Speaker 14 I don't recognize that name. And Andy Murray, and once again, we have gathered around the microphones with our four favourite facts from the last seven days, and in no particular order, here we go.

Speaker 14 Starting with you, James Harkin.

Speaker 15 Okay, my fact this week is that Neanderthals wore capes.

Speaker 14 Hmm.

Speaker 14 Did they only wear capes?

Speaker 15 I think they kind of did, and it seems like...

Speaker 14 Is that a good look? Is that a sexy look? I'm just trying to picture it. It's extra obscene if you're only wearing a cape, I think.

Speaker 15 Do you think worse than nudity?

Speaker 14 I think it's worse than nudity. Well, no, it's worse than being naked with just socks on.
Like, that's what it is. That looks terrible.
Having one item is always just a bit embarrassing.

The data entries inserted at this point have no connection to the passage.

Simulation summary

| Compound | Space group | Functional | Remark | Result | experiment |
|---|---|---|---|---|---|
| Gd3RuO6 | P21/c | r²SCAN | the magnetic order is undecided | largest atomic magnetic moment 6.85 Bohr magnetons; J_s 0.71 T; energy advantage of parallel spin alignment over the best alternative arrangement -3 meV per magnetic atom | - |
| CoCuRbO2 | P2/c, #13 | r2SCAN+U | - | largest atomic magnetic moment 2.45 Bohr magnetons; J_s 0.00 T; energy advantage of parallel spin alignment over the best alternative arrangement -29 meV per magnetic atom | - |
| NbGaTe3 | Cmc21, #36 | r2SCAN+rVV10 | the magnetic order is undecided | largest atomic magnetic moment 0.54 Bohr magnetons; J_s 0.04 T; energy advantage of parallel spin alignment over the best alternative arrangement 0.0 meV per magnetic atom | - |
| BiCo2Hf | Pmma, #51 | r2SCAN+rVV10 | the magnetic order is undecided | largest atomic magnetic moment 1.75 Bohr magnetons; J_s 0.36 T; magnitude of the spin polarisation P at the Fermi energy 36 %; energy advantage of parallel spin alignment over the best alternative arrangement 0.0 meV per magnetic atom | - |
| RuBa3O5 | P4/ncc, #130 | r²SCAN | - | largest atomic magnetic moment 0.89 Bohr magnetons; J_s 0.00 T; energy advantage of parallel spin alignment over the best alternative arrangement -21 meV per magnetic atom | - |
| Ti5O8 | P1, #1 | HSE | - | largest atomic magnetic moment 0.60 Bohr magnetons; J_s 0.00 T | - |
| VCo2O5 | C2/c, #15 | r2SCAN+U | - | largest atomic magnetic moment 2.90 Bohr magnetons; J_s 0.00 T | - |
| TiScCa3O6 | R-3c, #167 | r²SCAN | - | largest atomic magnetic moment 0.39 Bohr magnetons; J_s 0.00 T; energy advantage of parallel spin alignment over the best alternative arrangement -62 meV per magnetic atom | - |
| BeAu5VSb3 | Cm, #8 | r2SCAN+rVV10 | - | largest atomic magnetic moment 2.19 Bohr magnetons; magnitude of the spin polarisation P at the Fermi energy 1 %; energy advantage of parallel spin alignment over the best alternative arrangement -166 meV per magnetic atom | - |
| V2ZnSn2 | Pcc2 | r²SCAN | - | largest atomic magnetic moment 2.08 Bohr magnetons; J_s 0.00 T; magnitude of the spin polarisation P at the Fermi energy 0.00 % | - |
| V2P (divanadium phosphide) | Amm2, #38 | r²SCAN | - | largest atomic magnetic moment 0.33 Bohr magnetons; J_s 0.00 T; magnitude of the spin polarisation P at the Fermi energy 2 % | - |
| WMnSr2O6 | P21/c, #14 | HSE | - | largest atomic magnetic moment 4.22 Bohr magnetons; J_s 0.00 T; energy advantage of parallel spin alignment over the best alternative arrangement -9 meV per magnetic atom | ordered moment 4.54 μB (for Mn, 2.4 K, neutron powder diffraction) |
| monoclinic TiO | C2/m | r2SCAN+U | - | largest atomic magnetic moment 0.75 Bohr magnetons; J_s 0.00 T; magnitude of the spin polarisation P at the Fermi energy 0.00 % | - |
| LiFeAsO4 (lithium iron arsenate) | Pc, #7 | r2SCAN+U | the magnetic order is undecided | largest atomic magnetic moment 3.37 Bohr magnetons; J_s 0.00 T; energy advantage of parallel spin alignment over the best alternative arrangement 0.0 meV per magnetic atom | - |
| Hf31CrN16 | Pm, #6 | r²SCAN | - | largest atomic magnetic moment 2.42 Bohr magnetons; J_s 0.00 T; magnitude of the spin polarisation P at the Fermi energy 0.00 %; energy advantage of parallel spin alignment over the best alternative arrangement -47 meV per magnetic atom | - |
| Sc3NiO6 | P-1, #2 | HSE | the magnetic order is undecided | largest atomic magnetic moment 0.89 Bohr magnetons; J_s 0.10 T; energy advantage of parallel spin alignment over the best alternative arrangement 0.0 meV per magnetic atom | - |
| RuLaF7 | P212121, #19 | r2SCAN+rVV10 | the magnetic order is undecided | largest atomic magnetic moment 1.13 Bohr magnetons; J_s 0.00 T; energy advantage of parallel spin alignment over the best alternative arrangement 0.0 meV per magnetic atom | - |
| CoSr4N3 | C2/m, #12 | r²SCAN | the magnetic order is undecided | largest atomic magnetic moment 1.87 Bohr magnetons; J_s 0.00 T; magnitude of the spin polarisation P at the Fermi energy 0.00 %; energy advantage of parallel spin alignment over the best alternative arrangement -3 meV per magnetic atom | - |
| VNb4N6 | P-6c2, #188 | r²SCAN | - | largest atomic magnetic moment 1.12 Bohr magnetons; J_s 0.11 T; magnitude of the spin polarisation P at the Fermi energy 69 %; energy advantage of parallel spin alignment over the best alternative arrangement 19 meV per magnetic atom | - |
| Cu2Nd2SrO6 | I4/mmm, #139 | r²SCAN | 4f moments left out | largest atomic magnetic moment 0.49 Bohr magnetons; J_s 0.00 T; energy advantage of parallel spin alignment over the best alternative arrangement -73 meV per magnetic atom | - |
| Ni4Li10GeO11 | P-1, #2 | r2SCAN+U | the magnetic order is undecided | largest atomic magnetic moment 1.68 Bohr magnetons; J_s 0.00 T; energy advantage of parallel spin alignment over the best alternative arrangement -7 meV per magnetic atom | - |
| Ga3Mn3Mg4 | Cmmm, #65 | r²SCAN | - | largest atomic magnetic moment 3.58 Bohr magnetons; J_s 0.00 T; magnitude of the spin polarisation P at the Fermi energy 0.00 %; energy advantage of parallel spin alignment over the best alternative arrangement -42 meV per magnetic atom | - |
| FePd2Be3 | P4/mmm | LDA | the magnetic order is undecided | largest atomic magnetic moment 1.05 Bohr magnetons; J_s 0.00 T; magnitude of the spin polarisation P at the Fermi energy 0.00 %; energy advantage of parallel spin alignment over the best alternative arrangement -2 meV per magnetic atom | - |
| Ni3V5Hf2 | Pmma, #51 | r²SCAN | - | largest atomic magnetic moment 0.57 Bohr magnetons; J_s 0.01 T; magnitude of the spin polarisation P at the Fermi energy 1 % | - |
| NbMn2Rh3 | P-6m2 | r²SCAN | - | largest atomic magnetic moment 3.84 Bohr magnetons; J_s 0.00 T; magnitude of the spin polarisation P at the Fermi energy 0.00 %; energy advantage of parallel spin alignment over the best alternative arrangement -230 meV per magnetic atom | - |
| Ni3VO5 | P21/m | r2SCAN+U | - | largest atomic magnetic moment 1.69 Bohr magnetons; J_s 0.00 T; energy advantage of parallel spin alignment over the best alternative arrangement -56 meV per magnetic atom | - |
| Fe6BP2 | P-62m | revTPSS | - | largest atomic magnetic moment 2.14 Bohr magnetons; J_s 1.45 T; magnitude of the spin polarisation P at the Fermi energy 77 %; energy advantage of parallel spin alignment over the best alternative arrangement 64 meV per magnetic atom | - |
| Fe11O16 | Pm | r2SCAN+U | - | largest atomic magnetic moment 3.92 Bohr magnetons; J_s 0.93 T; energy advantage of parallel spin alignment over the best alternative arrangement -175 meV per magnetic atom | - |
| FeO3 | Im-3, #204 | r²SCAN | - | largest atomic magnetic moment 3.66 Bohr magnetons; J_s 0.00 T; energy advantage of parallel spin alignment over the best alternative arrangement -242 meV per magnetic atom | - |
| Fe3O4 (iron(II,III) oxide) | I212121, #24 | r2SCAN+U | - | largest atomic magnetic moment 3.93 Bohr magnetons; J_s 0.62 T; energy advantage of parallel spin alignment over the best alternative arrangement -178 meV per magnetic atom | Fe3O4 (Fd-3m): ordered moment 4 μB (powder, for Fe, 298 K, A (tetrahedral) site, room temperature uncertain), saturation magnetisation 0.603 T (bulk value) |
| ZnPdIrRuNiY | Pm, #6 | r²SCAN | the magnetic order is undecided | largest atomic magnetic moment 0.73 Bohr magnetons; J_s 0.00 T; magnitude of the spin polarisation P at the Fermi energy 0.00 %; energy advantage of parallel spin alignment over the best alternative arrangement -3 meV per magnetic atom | - |
| Al3GaNi2O8 | P4122, #91 | r²SCAN | - | largest atomic magnetic moment 1.63 Bohr magnetons; J_s 0.00 T; energy advantage of parallel spin alignment over the best alternative arrangement -5 meV per magnetic atom | - |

Absolutely.

Speaker 16 No, a cape's quite a good look, because you can wrap it round yourself and then do the big reveal.

Speaker 14 So Neanderthals, they wore capes.

Speaker 15 They did, compared to early humans who wore more like parkers or hoodies.

Speaker 15 So the thing is, they found by looking at animal remains in early human settlements and Neanderthal settlements, and they found that the Neanderthals didn't really have the ability to make more complex clothing like the humans could.

Speaker 15 All they could really do is get an animal skin and just wrap it round the neck like a cape, whereas the humans could kind of make more proper clothing.

Speaker 15 And they reckon that this may be one of the reasons why the Neanderthals died out when the humans proliferated.

Speaker 16 Kind of ironic that they donned superhero gear in order to wipe themselves out.

Speaker 14 What a bunch of idiots.

Speaker 14 I read a thing about superhero capes, and it was a physicist who'd done an analysis on Batman's cape.

Speaker 14 He worked out that if, as in the film, he used the cape to help slow himself down, he would still have hit the building he was landing on at 50 miles an hour, which would have immediately killed him.

Speaker 16 I don't think, I mean, I think we're assuming when we watch that, that there's some magical force holding him up, as well as just the sheer force of his cape. But he is just a bloke.

Speaker 14 Let's not forget. Batman is a bloke.

Speaker 15 He's not like Superman with superpowers. He's just a guy with tons of money.

Speaker 16 Oh, I kind of thought he had a little bit of extra magic power as well.

Speaker 14 No, his sole superpower is material wealth.

Speaker 16 Just, I thought the really interesting thing about this new research that's been done was the idea that early humans, the real superheroes of this story, had fur-trim hoodies, it's thought, or fur-trim coats, because what the researchers found is that certain animals were found at human sites that weren't found at Neanderthal sites.

Speaker 16 So I think there were animals like weasels and wolverines that were found on the human sites, and they have like short hairs, and they're the kind of hair that you'd use to make a fur trim.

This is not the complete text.